In This Issue: November 2022
Change is Good
Can you believe that it’s November already? Time is flying by! Before we know it, 2022 will be in the rearview mirror. While autumn’s splendor was magnificent, the leaves are just about gone on most of the trees and we're gearing up for Thanksgiving.
It's a big month for our oldest, who will no longer be a teenager, and college application time for our youngest. It's nice to see routines returning to normal and our boys' lives being as busy as ever. As their lives have shifted and evolved, so has mine. I've gone from being a stay-at-home mom to working part-time again to prepping myself for life as an empty nester. I’m still not sure how I feel about it. But, knowing that we can't go backward in life, it has pushed me to be productive and get myself out there in many ways.
How do you manage change when you have been doing the same routine for a long time? I’ve been getting up early for years, so that's not an adjustment. However, showing up and delivering is. The need to prove that I still have something to offer weighs heavily on my mind. And the idea of failure is a big blow to the ego. How much do I still have in me to contribute? What is the best way I can be of service? And when I put myself out there, will I be accepted and treated as an equal? Things look and feel differently from when I was a young woman, with less to worry about and more opportunities to take risks. I was footloose and fancy-free, without fear, and ready to take on the world.

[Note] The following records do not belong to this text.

We ran HSE06-D3//r²SCAN+rVV10 on atomic O adsorbed on β-Si3N4(0001) with 6.0 NH2 and 6.0 NH per nm² (coverage 0.67 per nm², reacted: NOH2 (with NH2 from the surface, on Si)) (remark: not checked against measurements; other products may be lower) and found that its reactive adsorption energy from the gas (negative if exothermic) is -3.01 eV.

We ran PBE0-D3(BJ)//ωB97X-D3(BJ) on the gas-phase dissociative electron attachment e⁻ + Si(GeH3)(OMe)3 → Si(OMe)3⁻ + GeH3 (remark: not checked against measurements) and found that its thermochemical threshold at 0 K is 1.91 eV.

We ran PBEsol on HSE06 geometries on a Ge–vacancy defect pair (Ge_Si–V_C) in 4H-silicon carbide (P63mc, no. 186) (4H polytype, charge +1, spin 1/2, on the hexagonal site of Si and the quasi-cubic site of C, about Cs symmetry, nucleus: Ge with 3 C at 1.95 to 2.01 Å, part of the defect, 3.12 Å from the atom with the most spin) (remark: the isotropic part lacks core polarization) and found that its isotropic hyperfine coupling A_iso of the ⁷³Ge nucleus is -87.3 MHz and its ⁷³Ge dipolar hyperfine constant T (A∥ = a_iso + 2T) is -6.60 MHz.

When WH* + * → W* + H* on W(110), with * a surface site is calculated with harmonic transition-state theory on rev-vdW-DF2 (remark: this method missed its lab check on barriers), the log10(kf/s⁻¹) at 200 °C is 11.9, the log10(kf/s⁻¹) at 300 °C is 12.1, the log10(kf/s⁻¹) at 400 °C is 12.3 and the log10 of the reverse rate constant in s⁻¹ at 300 °C, per site at unit coverages is 10.0.

We ran B2GP-PLYP-D3(BJ)//ωB97X-D3(BJ) on the gas-phase dissociative electron attachment e⁻ + GaCl2(NH2) → GaCl2⁻ + NH2 (remark: not checked against measurements) and found that its thermochemical threshold at 0 K is 0.66 eV.

We ran r²SCAN+rVV10 on vacancy-compensated Ga-doped ZrO2 (monoclinic, P21/c) with 12.5% Ga on cation sites and 3.12% vacancies on O sites (clamped to the polar phase's (111) plane at -2% biaxial strain, in its own lowest orientation, one quasi-random Zr28Ga4O62 cell) (remark: the monoclinic phase is strongly distorted) and found that its mean net Bader charge of Ga is 2.00 e, its mean net Bader charge of Zr is 2.68 e and its mean net Bader charge of O is -1.34 e.

When nitrogen substituting for oxygen in amorphous gallium zinc oxide with Ga:Zn = 1:2 (at an O site originally bonded to Ga at 1.87 Å, Zn at 1.99 Å, Zn at 2.20 Å, Zn at 2.21 Å) is calculated with HSE06 (relaxed in HSE06) (remark: a learned potential made the glass; not checked against measurements, and a related check on crystals missed; one site in one model), the effective correlation energy U_eff is 0.69 eV.

When a Ga atom (bonded to 4 O; 3.85 Å from the defect) at an O vacancy (charge +2; the missing O was bonded to 1 In, 1 Ga and 1 Zn; nearest metals Zn at 2.0 Å, In at 2.3 Å, Ga at 2.5 Å, Zn at 3.1 Å and In at 3.3 Å) in a-InGaZnO4 obtained at a quenching rate of 270 K ps⁻¹ is calculated with r2SCAN meta-GGA (remark: such values missed their lab check; a learned potential made the glass), the ⁷¹Ga quadrupolar coupling constant C_Q is -14.0 MHz and the EFG asymmetry parameter η is 0.79.

When MoCl5 adsorbed on a full inhibitor layer of (dimethylamino)trimethylsilane (bound by SiMe3(NMe2) → SiC5H14N* + ½ H2; 2.0 per nm²), less one molecule per cell, on bare cobalt(0001) (1.47 nm² cell) is calculated with rev-vdW-DF2//r²SCAN+rVV10 (remark: not checked against measurements), the energy of molecular adsorption, with negative values meaning bound is -4.61 eV.

When polar orthorhombic ZrO2 whose cation sites are 6.25% La and 3.12% Si, with 1.56% of the O sites vacant to compensate (stress-free, one quasi-random Zr29La2SiO63 cell, lowest unconstrained path found for polarization reversal in 32 formula units) is calculated with HSE06 on r²SCAN+rVV10 geometries, the calculated band gap (at the transition state) is 5.18 eV.

When the gas-phase reaction SnCpMe3 → SnMe3 + Cp is calculated with a collision-limit estimate on r²SCAN-D4//PBE0-D3(BJ) (remark: not checked against measurements), the log10 of the upper limit to the high-pressure-limit rate constant (s⁻¹) at 200 °C is -5.3, the log10 of the upper limit to the high-pressure-limit rate constant (s⁻¹) at 300 °C is -1.1 and the log10 of the upper limit to the high-pressure-limit rate constant (s⁻¹) at 400 °C is 1.9.

We ran DFT (PBEsol) on a 3-atom Ti cluster on bare β-Mo2N(001) (lowest form found, unreacted with the surface) (remark: the same calculation in r2SCAN+rVV10 missed its lab check) and found that its binding energy per atom relative to isolated adatoms (positive = bound) is 0.36 eV, its energy per atom relative to the bulk metal is 0.33 eV and its average binding energy per atom of the supported cluster, free-atom reference (positive = bound) is 5.50 eV.

When the polar Pca2₁ phase of HfO2 with 3.12 cat.% Pb and compensating vacancies on 1.56% of O sites (stress-free, one quasi-random Hf31PbO63 cell) is calculated with r²SCAN+rVV10, the average dynamical charge of Pb, Born (transverse) is 3.38 e, the average dynamical charge of Hf, Born (transverse) is 5.21 e and the average dynamical charge of O, Born (transverse) is -2.62 e.

When Na on Ge's site in GeSi3 (P-4m2) (an ordered alloy) is calculated with DD-RSH-CAM (remark: a charge may not be stable; a further charge may be stable; this method missed its lab check), the lower end of the stable charge-state range is -1 e.

We ran r2SCAN meta-GGA on a-Ga2O3 with interstitial H (charge -1, with H bonded to Ga at 1.53 Å, and 2.23 Å from the nearest O) (remark: a learned potential made the glass; this method's wavenumbers just missed their lab check) and found that its harmonic ν_max of H is 2111 cm-1 and its q_Bader(H) is -0.41 e.

When the reaction RuCp2 → C10H9Ru* + H* (by C-H scission, and then H2O leaves to the gas, taking the surface's OH with it; RuCp2 = bis(cyclopentadienyl)ruthenium) on wurtzite-type CoO(0001) surface with a bridging OH coverage of 5.7 nm⁻² (model of the native oxide of Co) (1.40 nm² cell, gas at 10 Pa) is calculated with transition-state theory on HSE06-D3(BJ)//r²SCAN+rVV10 (remark: not checked against measurements), the Arrhenius desorption energy E_des of the gaseous product, T = 250 °C is 1.04 eV and the log10 of the desorption rate constant of the gaseous product in s⁻¹ at 250 °C is 6.7.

But is it fear that I now feel? I’m not entirely sure. Maybe it's anxiety that sails through my system as I'm getting ready to head out the door for my job. When I arrive at work, what seems like scrutiny may just be my imagination. As I pass people in the hallways, why do I assume some of them want me to fail? Do my coworkers really care about what I'm doing and how I’m doing it? Maybe because I'm the newbie trying to get the hang of things, I don't immediately convey confidence. It isn't easy to prove to those around you that you are still capable. But do I really have to prove anything? What if I just did my absolute best—whatever that looks like each day—and allowed the unfolding of my feeling more capable and confident as time passes.
We all go through change—for better or worse. And when everything aligns, there's so much to be thankful for. With that, I will forge ahead and count my lucky stars that the only support that truly matters comes from the three people that mean the most to me—and if they believe in me, then what more do I need?
May you all have a bountiful Thanksgiving filled with laughter, joy and positivity!